While Wally is the the official mascot of the Boston Red Sox, the do-it-all utility man Brock Holt is unquestionably the team’s unofficial mascot. From his excellent flowing locks to his $2.05 million dollar smile, the camera always seems to find his face during the NESN broadcast. His presence on the team delights the casual fan. Holt is the most recent in a long string of Red Sox “dirt dogs”, of which Trot Nixon is the greatest example. Holt’s scrappy and versatile characteristics have caused many a fan on Yawkey Way to buy his jersey shirt despite never really having stellar numbers.

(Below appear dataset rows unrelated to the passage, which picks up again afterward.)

Predictions of a model fitted to DFT.

ML-r²SCAN+rVV10 run on orthorhombic Sr3AlAs3 in Cmce, no. 64 finished: estimated least direct gap slope with log volume = 1.13 eV
ML-r²SCAN+rVV10 run on tetragonal Ag2MnSnTe4 in I-42m, no. 121 finished: estimated least direct gap slope with log volume = -1.19 eV
ML-r²SCAN run on rhombohedral MgTiWO6 in R3, no. 146 finished: estimated least direct gap slope with log volume = -1.02 eV
ML-r²SCAN+rVV10 run on monoclinic C9H6F3NOSe in P21, no. 4 finished: estimated least direct gap slope with log volume = 0.88 eV
ML-r²SCAN run on monoclinic InSCl in C2/c, no. 15 finished: estimated least direct gap slope with log volume = -0.55 eV
ML-r²SCAN+rVV10 run on monoclinic K2SnF6 in P21/c, no. 14 finished: estimated least direct gap slope with log volume = -1.25 eV
ML-r²SCAN+rVV10 run on orthorhombic CaSi2O5 in Pnma, no. 62 finished: estimated least direct gap slope with log volume = -3.62 eV
ML-r²SCAN+U run on orthorhombic Tl2Ti4O9 in Amm2, no. 38 finished: estimated least direct gap slope with log volume = 3.23 eV
ML-r²SCAN+rVV10 run on orthorhombic SrPrAuSe3 in Cmcm, no. 63 (remark: 4f levels left out) finished: estimated least direct gap slope with log volume = -1.15 eV
ML-r²SCAN+rVV10 run on trigonal Ag3Al2GaSe6 in P-3, no. 147 finished: estimated least direct gap slope with log volume = -2.00 eV
ML-r²SCAN run on rhombohedral BiRuF6 in R-3, no. 148 finished: estimated least direct gap slope with log volume = 0.34 eV
ML-r²SCAN+rVV10 run on cubic Rb6Sc4Ag12Se13 in Im-3, no. 204 finished: estimated least direct gap slope with log volume = -1.11 eV
ML-r²SCAN run on rhombohedral Ge3(PO4)F3 in R3, no. 146 finished: estimated least direct gap slope with log volume = 0.58 eV
ML-r²SCAN run on tetragonal NaCdScF6 in P42nm, no. 102 finished: estimated least direct gap slope with log volume = -2.13 eV
ML-r²SCAN+U run on orthorhombic CsVOF3 in Pbam, no. 55 finished: estimated least direct gap slope with log volume = 0.12 eV
ML-r²SCAN+rVV10 run on trigonal BaSrCa3GeTe6 in P31m, no. 157 finished: estimated least direct gap slope with log volume = 1.87 eV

This past season was certainly a difficult one for Holt on and off the field. The beloved bench bat, who has dealt with concussion issues over the years, missed time from late April until mid-July dealing with vertigo. There were times last year when I remember wondering if he would ever even play baseball again. As scary as that thought was for us fans, I imagine it was devastating for him. When Holt did return, he played his usual myriad of positions, but did so at the lowest level of his career. As we look to the 2018 season, there is a real argument to be made that the team would be better off without Holt.
WHAT WENT RIGHT
After getting back to the field on July 16th Holt didn’t miss any time for the remainder of the season. Just being able to stick with the team and not have to leave due to recurring vertigo was a victory for the player and the team. Oh, and the hair and smile were good all year.
WHAT WENT WRONG
Let’s begin with his batting line for the season. Over 64 games and 164 PA, Holt slashed .200/.305/.243 with zero home runs and just seven RBI. He was completely inept at the plate the entire season in a way that he had never shown us before. His .214 TAv was by far the lowest mark of his career, and overall, Holt was a detriment to the team offensively. Though he was once one of the strangest All-Stars in recent memory, Holt has never really created plus value with his bat. His offense has always been predicated on making contact.
The fact that John Farrell could trust Holt to play nearly every position on the field has always been his most valuable attribute. You knew you were going to get league average or worse offense, but there was little chance he would make a play that would kill you in the field. Holt wasn’t great, but simply solid all around the infield and in the corners of the outfield. After providing 6.7 FRAA in 2016 that number slipped to just 1.1 in 2017. The overall result was a player that was worth -0.2 WARP or -0.9 fWAR depending on which calculation you like best. Either way, negative WAR is not a good look.
WHAT TO EXPECT
I mentioned at the beginning how much his smile was worth and the Red Sox would be smart to move on from Brock Holt if they can find a trade partner. As the team looks at its potential bench for 2018, there are several more appealing options. Devin Marrero is a far superior defender in the infield and is out of options. Bryce Brentz, who was recently added to the 40-man roster, is a much better offensive player than Holt and is also out of options. Since the Red Sox have three guys who can play center field Brentz’s poor defense is no issue here. Sandy Leon, as long as he remains with the team, will take up a bench spot.
Perhaps the most interesting player who could replace Holt is Blake Swihart, who had .997 OPS in Dominican winter league ball. He is out of options and could surely be used all around the infield and in the outfield, although if I see him in the outfield again I might cry. The team could decide to try and shop one of the other players mentioned in order to get Sam Travis on the team. Travis, who mashes lefties, could make for an intriguing platoon partner for Mitch Moreland. All of this is to say that Holt might be too expensive and not good enough with either the glove or bat to warrant a spot on the team in 2018. It’s been a fun ride, but for the club and player, it’s probably time to get off.